A GFS cluster consists of multiple nodes. These nodes are divided into two types: one Master node and a large number of Chunkservers. Each file is divided into fixed-size chunks. Chunk servers store these chunks. Each chunk is assigned a unique 64-bit label by the master node at the time of creation, and logical mappings of files to constituent chunks are maintained. Each chunk is replicated several times throughout the network. At default, it is replicated three times, but this is configurable [3]. Files which are in high demand may have a higher replication factor, while files for which the application client uses strict storage optimizations may be replicated less than three times - in order to cope with quick garbage cleaning policies [3].

The Master server does not usually store the actual chunks, but rather all the metadata associated with the chunks, such as the tables mapping the 64-bit labels to chunk locations and the files they make up, the locations of the copies of the chunks, what processes are reading or writing to a particular chunk, or taking a "snapshot" of the chunk pursuant to replicate it (usually at the instigation of the Master server, when, due to node failures, the number of copies of a chunk has fallen beneath the set number). All this metadata is kept current by the Master server periodically receiving updates from each chunk server ("Heart-beat messages").

Permissions for modifications are handled by a system of time-limited, expiring "leases", where the Master server grants permission to a process for a finite period of time during which no other process will be granted permission by the Master server to modify the chunk. The modifying chunkserver, which is always the primary chunk holder, then propagates the changes to the chunkservers with the backup copies. The changes are not saved until all chunkservers acknowledge, thus guaranteeing the completion and atomicity of the operation.
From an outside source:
Within r2SCAN, Cu2TiO4 [#2] is found to have a calculated bandgap energy of 0.69 eV. Within r2SCAN, Ba3Y2P4 [#139] is found to have a magnetization M of 0.00 μB per atom. In2SiS5 [#1] was studied in r2SCAN+rVV10, where its atomic volume equals 23.6 Å3/atom. Ba2V5Sb5 [I4/m] was studied in r2SCAN, where its ΔHf equals -0.45 eV/atom. BaW2O7 [#14] was studied in r2SCAN, where its ΔHf equals -2.62 eV/atom. Within r2SCAN, Tl4O2(CO2) [P-3m1] is found to have a ΔHf of -0.86 eV/atom. Co3Si4O10F2 [#2] was studied in r2SCAN+U+rVV10, where its crystallographic density Dx equals 3.60 g/cc and its E_compound − E_competing phases equals -15 meV atom⁻¹. Within r2SCAN, Co6RhPt [#187] is found to have a largest atom-resolved magnetic moment of 2.05 μ_B, a magnetisation μ0M of 1.54 T, an absolute spin polarisation at the Fermi level of 66 % and a ferromagnetic stabilization energy relative to the lowest competing magnetic order of 81 meV per magnetic atom. Al3NbO6 [#2] was studied in r2SCAN, where its ΔHf equals -3.02 eV/atom. Within HSE06, Mg3Al3N5 [#1] is found to have a calculated min. direct gap of 3.67 eV, a crystallographic density Dx of 3.02 g/cc and an E_compound − E_competing phases of 42 meV atom⁻¹. Measurements on Mg3Al3N5 (hexagonal) find a density of 3.05 g/cm³. MnHfF6 [Fm-3m] was studied in HSE06, where its calculated min. direct gap equals 6.16 eV. BeCN2 [#57] was studied in r2SCAN, where its ΔHf equals -0.59 eV/atom. ZrAu [P4/nmm] (no spin) was studied in r2SCAN, where its atomic volume equals 19.9 Å3/atom. Within r2SCAN, Ba7Tc8O24 [#221] is found to have an atomic volume of 13.1 Å3/atom. Within r2SCAN, YNiRuIrPdZn [#156] (remark: the magnetic order is undecided) is found to have a largest atom-resolved magnetic moment of 0.77 μ_B, a magnetisation μ0M of 0.01 T, an absolute spin polarisation at the Fermi level of 0.00 % and a ferromagnetic stabilization energy relative to the lowest competing magnetic order of 0.0 meV per magnetic atom. Within r2SCAN, Fe6H [#129] is found to have a modulus of rigidity of 60 GPa and an elastic modulus of 162 GPa. AlWO3 [R-3] was studied in r2SCAN, where its magnetization M equals 0.00 μB per atom. Within r2SCAN+rVV10, Ca2Bi2(PO4)3Cl [#1] is found to have a mean discharge potential against lithium with a lower cut-off of 1.5 V of 2.68 V, a lithium storage capacity with a lower cutoff voltage of 1.5 V of 196 mAh/g, a relative volume change upon reaction with lithium down to 1.5 V of 17 % and a theoretical Bi redox share of the capacity, assuming full reduction of 100 %. Sr2BiFeO6 [#11] was studied in r2SCAN+U, where its crystallographic density Dx equals 6.67 g/cc and its E_compound − E_competing phases equals 31 meV atom⁻¹. The (01-15) surface of Y2Fe3Ru [R-3m] was studied in r2SCAN, where its work function equals 3.41 eV. Within PBEsol, WN2 [P-6m2] is found to have a compression modulus of 378 GPa. CoNi6Ga [#187] was studied in r2SCAN, where its crystallographic density Dx equals 9.21 g/cc, its E_compound − E_competing phases equals 25 meV atom⁻¹, its E_coh equals 4.56 eV/atom and its total density of states (TDOS) at EF equals 0.77 per eV per atom. Within the RPA on formation and cohesion (on r2SCAN's orbitals), Sr3Ge2O7 [#139] is found to have a RPA cohesive energy of 5.09 eV/atom and a ΔEf^RPA of -2.63 eV/atom. Within diffusion Monte Carlo on cohesion (with LDA's fixed nodes), suolunite (Ca2Si2O5(OH)2·H2O) [#43] is found to have a diffusion Monte Carlo cohesive energy of 5.26 eV/atom. 2H-VS2 was studied in r2SCAN+rVV10, where its atomic volume equals 17.6 Å3/atom. Cu2HgRuSe4 [#166] was studied in r2SCAN+rVV10 (remark: the magnetic order is undecided), where its magnetization M equals 0.00 μB per atom. Within r2SCAN+rVV10, Sc3AsSe6 [#15] is found to have an atomic volume of 24.4 Å3/atom. Within r2SCAN, CrN [P-6m2] is found to have a largest atom-resolved magnetic moment of 1.79 μ_B, a magnetisation μ0M of 0.00 T, an absolute spin polarisation at the Fermi level of 0.00 % and a ferromagnetic stabilization energy relative to the lowest competing magnetic order of -78 meV per magnetic atom. As measured, CrN (phase not stated) has an ordered moment of 2.36 μB (for Cr, 4.2 K, low-temperature distorted phase, neutron diffraction). Within r2SCAN, Ag2GaAlO4 [C2/m] is found to have a magnetization M of 0.00 μB per atom. Within r2SCAN, ZrNbMoN5 [#12] (non-spin-polarized) is found to have a ΔHf of -0.84 eV/atom. Within r2SCAN+rVV10, NiCuAuSe [#71] is found to have a ΔHf of -0.05 eV/atom. Fe4Ni2Pt [#65] was studied in r2SCAN, where its ΔHf equals -0.15 eV/atom.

Programs access the chunks by first querying the Master server for the locations of the desired chunks; if the chunks are not being operated on (i.e. no outstanding leases exist), the Master replies with the locations, and the program then contacts and receives the data from the chunkserver directly (similar to Kazaa and its supernodes).
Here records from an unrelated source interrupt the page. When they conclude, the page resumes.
Calculated properties

Task: estimate the ωB97M-V/SMD//B3LYP-D4 result for the fourth intermediate in the aqueous cleavage of the Si-O bond of SiF3-OSi(NH2)3 (a cluster model of silicon oxynitride) by OH⁻ (3 further explicit waters, etchant at 1 mol/L, associative path; at this point: adduct).
Answer: WBI of the Si–O bond to the leaving group 0.52, charge of the central Si in Knizia's intrinsic atomic orbital scheme 1.91 e and charge of the departing O atom in the intrinsic atomic orbital basis -1.03 e

Task: estimate the ωB97M-V/SMD//B3LYP-D4 result for the third transition state in the aqueous cleavage of the Si-O bond of Si(OSiH3)F2-OSiH3 (a cluster model of SiO2) by water (helped by H2PO4⁻) (3 further explicit waters, etchant at 1 mol/L, associative path; at this point: H transfer).
Answer: WBI of the Si–O bond to the leaving group 0.45, charge of the central Si in Knizia's intrinsic atomic orbital scheme 1.96 e and charge of the departing O atom in the intrinsic atomic orbital basis -0.91 e

Q: What does ωB97M-V/SMD//B3LYP-D4 give for Si(CH3)(OH)2-OSi(OH)3 in an aqueous medium (before the bond indicated by the dash is attacked)?
A: The WBI of the Si–O bond to the leaving group is 0.70, the charge of the central Si in Knizia's intrinsic atomic orbital scheme is 1.86 e, the charge of the departing O atom in the intrinsic atomic orbital basis is -1.02 e, the energy of the highest occupied molecular orbital is -11.260 eV and the E_LUMO (possibly a diffuse state) is 0.559 eV.

Task: estimate the ωB97M-V/SMD//B3LYP-D4 result for the fourth intermediate in the aqueous cleavage of the Si-O bond of SiF3-OSi(OH)3 (a cluster model of SiO2) by F⁻ with NH4⁺ (3 further explicit waters, etchant at 1 mol/L, its parts already together, associative path; at this point: adduct).
Answer: WBI of the Si–O bond to the leaving group 0.31, charge of the central Si in Knizia's intrinsic atomic orbital scheme 1.98 e and charge of the departing O atom in the intrinsic atomic orbital basis -0.85 e

Task: estimate the ωB97M-V/SMD//B3LYP-D4 result for the TS2 structure on the Si–O cleavage pathway of Si(OSiH3)(OH)2-OH (a molecular model of SiO2) reacting with H3PO4 in water (3 further explicit waters, etchant at 1 mol/L, associative path; at this point: Si-O breaks).
Answer: WBI of the Si–O bond to the leaving group 0.22, charge of the central Si in Knizia's intrinsic atomic orbital scheme 1.90 e and charge of the departing O atom in the intrinsic atomic orbital basis -0.73 e

Task: estimate the ωB97M-V/SMD//B3LYP-D4 result for the intermediate of the Si(OSiH3)2Cl-OSiH3 + F⁻ reaction (Si–O cleavage, aqueous, SiO2 cluster model) (3 further explicit waters, etchant at 1 mol/L, associative path; at this point: adduct).
Answer: WBI of the Si–O bond to the leaving group 0.72, charge of the central Si in Knizia's intrinsic atomic orbital scheme 1.82 e, charge of the departing O atom in the intrinsic atomic orbital basis -1.01 e and WBI(Si–F, new bond) 0.47

Task: estimate the ωB97M-V/SMD//B3LYP-D4 result for the first intermediate in the aqueous cleavage of the Si-O bond of Si-OH at a corner of the cage Si4O6, whose other corners bear H (a cluster model of SiO2) by HF with H3O⁺ (3 further explicit waters, etchant at 1 mol/L, its parts already together, associative path; at this point: adduct).
Answer: WBI of the Si–O bond to the leaving group 0.69, charge of the central Si in Knizia's intrinsic atomic orbital scheme 1.91 e, charge of the departing O atom in the intrinsic atomic orbital basis -0.83 e and WBI(Si–F, new bond) 0.49

Task: estimate the ωB97M-V/SMD//B3LYP-D4 result for the first transition state in the aqueous cleavage of the Si-O bond of SiH2(OH)-OSiH3 (a cluster model of hydrogen silsesquioxane) by acid hydrolysis with H3O⁺ (3 further explicit waters, etchant at 1 mol/L, associative path; at this point: Si-O forms and H transfer).
Answer: WBI of the Si–O bond to the leaving group 0.46, charge of the central Si in Knizia's intrinsic atomic orbital scheme 1.33 e, charge of the departing O atom in the intrinsic atomic orbital basis -0.89 e and Si-O Wiberg bond order (forming bond) 0.37

Q: What does ωB97M-V/SMD//B3LYP-D4 give for the fifth transition state in the aqueous cleavage of the Si-O bond of Si(OH)3-OSn(OH)3 (a cluster model of a silicate of Sn) by H3PO4 (3 further explicit waters, etchant at 1 mol/L, associative path; at this point: Si-O breaks)?
A: The WBI of the Si–O bond to the leaving group is 0.23, the charge of the central Si in Knizia's intrinsic atomic orbital scheme is 1.90 e and the charge of the departing O atom in the intrinsic atomic orbital basis is -0.86 e.

Q: What does ωB97M-V/SMD//B3LYP-D4 give for the 1st TS for Si-O cleavage with HF2⁻(aq) as the etching species and the Si(OH)F2-OSiH3 cluster standing in for SiO2 (no further explicit waters, etchant at 1 mol/L, associative path; at this point: Si-F forms)?
A: The WBI of the Si–O bond to the leaving group is 0.75, the charge of the central Si in Knizia's intrinsic atomic orbital scheme is 2.04 e, the charge of the departing O atom in the intrinsic atomic orbital basis is -1.02 e and the Si-F Wiberg bond order (forming bond) is 0.14.

Q: What does ωB97M-V/SMD//B3LYP-D4 give for the third transition state in the aqueous cleavage of the Si-O bond of SiF3-OSi(OH)3 (a cluster model of SiO2) by H3PO4 with H3O⁺ (3 further explicit waters, etchant at 1 mol/L, its parts already together, associative path; at this point: H transfer) (remark: a structure keeps a stray imaginary mode; the vibrations don't confirm a saddle)?
A: The WBI of the Si–O bond to the leaving group is 0.45, the charge of the central Si in Knizia's intrinsic atomic orbital scheme is 1.96 e and the charge of the departing O atom in the intrinsic atomic orbital basis is -0.91 e.

Q: What does ωB97M-V/SMD//B3LYP-D4 give for the first transition structure for H3O⁺-assisted scission of the Si-O bond of Si(OH)3-OSiH3, a molecular model of SiO2, by HF in water (3 further explicit waters, etchant at 1 mol/L, its parts already together, associative path; at this point: Si-F forms and H transfer)?
A: The WBI of the Si–O bond to the leaving group is 0.64, the charge of the central Si in Knizia's intrinsic atomic orbital scheme is 1.91 e, the charge of the departing O atom in the intrinsic atomic orbital basis is -1.04 e and the Si-F Wiberg bond order (forming bond) is 0.27.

Unlike most other file systems, GFS is not implemented in the kernel of an operating system, but is instead provided as a userspace library.


Deciding from benchmarking results,[3] when used with relatively small number of servers (15), the file system achieves reading performance comparable to that of a single disk (80–100 MB/s), but has a reduced write performance (30 MB/s), and is relatively slow (5 MB/s) in appending data to existing files. The authors present no results on random seek time. As the master node is not directly involved in data reading (the data are passed from the chunk server directly to the reading client), the read rate increases significantly with the number of chunk servers, achieving 583 MB/s for 342 nodes. Aggregating a large number of servers also allows big capacity, while it is somewhat reduced by storing data in three independent locations (to provide redundancy).

See also


  1. ^ "Google's Colossus Makes Search Real-Time by Dumping MapReduce", High Scalability (World Wide Web log), 2010-09-11.
  2. ^ "Colossus: Successor to the Google File System (GFS)". SysTutorials. 2012-11-29. Retrieved 2016-05-10.
  3. ^ a b c Ghemawat, Gobioff & Leung 2003.


External links

  • "GFS: Evolution on Fast-forward", Queue, ACM.
  • "Google File System Eval, Part I", Storage mojo.
Apache Hadoop

Apache Hadoop ( ) is a collection of open-source software utilities that facilitate using a network of many computers to solve problems involving massive amounts of data and computation. It provides a software framework for distributed storage and processing of big data using the MapReduce programming model. Originally designed for computer clusters built from commodity hardware—still the common use—it has also found use on clusters of higher-end hardware. All the modules in Hadoop are designed with a fundamental assumption that hardware failures are common occurrences and should be automatically handled by the framework.The core of Apache Hadoop consists of a storage part, known as Hadoop Distributed File System (HDFS), and a processing part which is a MapReduce programming model. Hadoop splits files into large blocks and distributes them across nodes in a cluster. It then transfers packaged code into nodes to process the data in parallel. This approach takes advantage of data locality, where nodes manipulate the data they have access to. This allows the dataset to be processed faster and more efficiently than it would be in a more conventional supercomputer architecture that relies on a parallel file system where computation and data are distributed via high-speed networking.The base Apache Hadoop framework is composed of the following modules:

Hadoop Common – contains libraries and utilities needed by other Hadoop modules;

Hadoop Distributed File System (HDFS) – a distributed file-system that stores data on commodity machines, providing very high aggregate bandwidth across the cluster;

Hadoop YARN – introduced in 2012 is a platform responsible for managing computing resources in clusters and using them for scheduling users' applications;

Hadoop MapReduce – an implementation of the MapReduce programming model for large-scale data processing.The term Hadoop is often used for both base modules and sub-modules and also the ecosystem, or collection of additional software packages that can be installed on top of or alongside Hadoop, such as Apache Pig, Apache Hive, Apache HBase, Apache Phoenix, Apache Spark, Apache ZooKeeper, Cloudera Impala, Apache Flume, Apache Sqoop, Apache Oozie, and Apache Storm.Apache Hadoop's MapReduce and HDFS components were inspired by Google papers on MapReduce and Google File System.The Hadoop framework itself is mostly written in the Java programming language, with some native code in C and command line utilities written as shell scripts. Though MapReduce Java code is common, any programming language can be used with Hadoop Streaming to implement the map and reduce parts of the user's program. Other projects in the Hadoop ecosystem expose richer user interfaces.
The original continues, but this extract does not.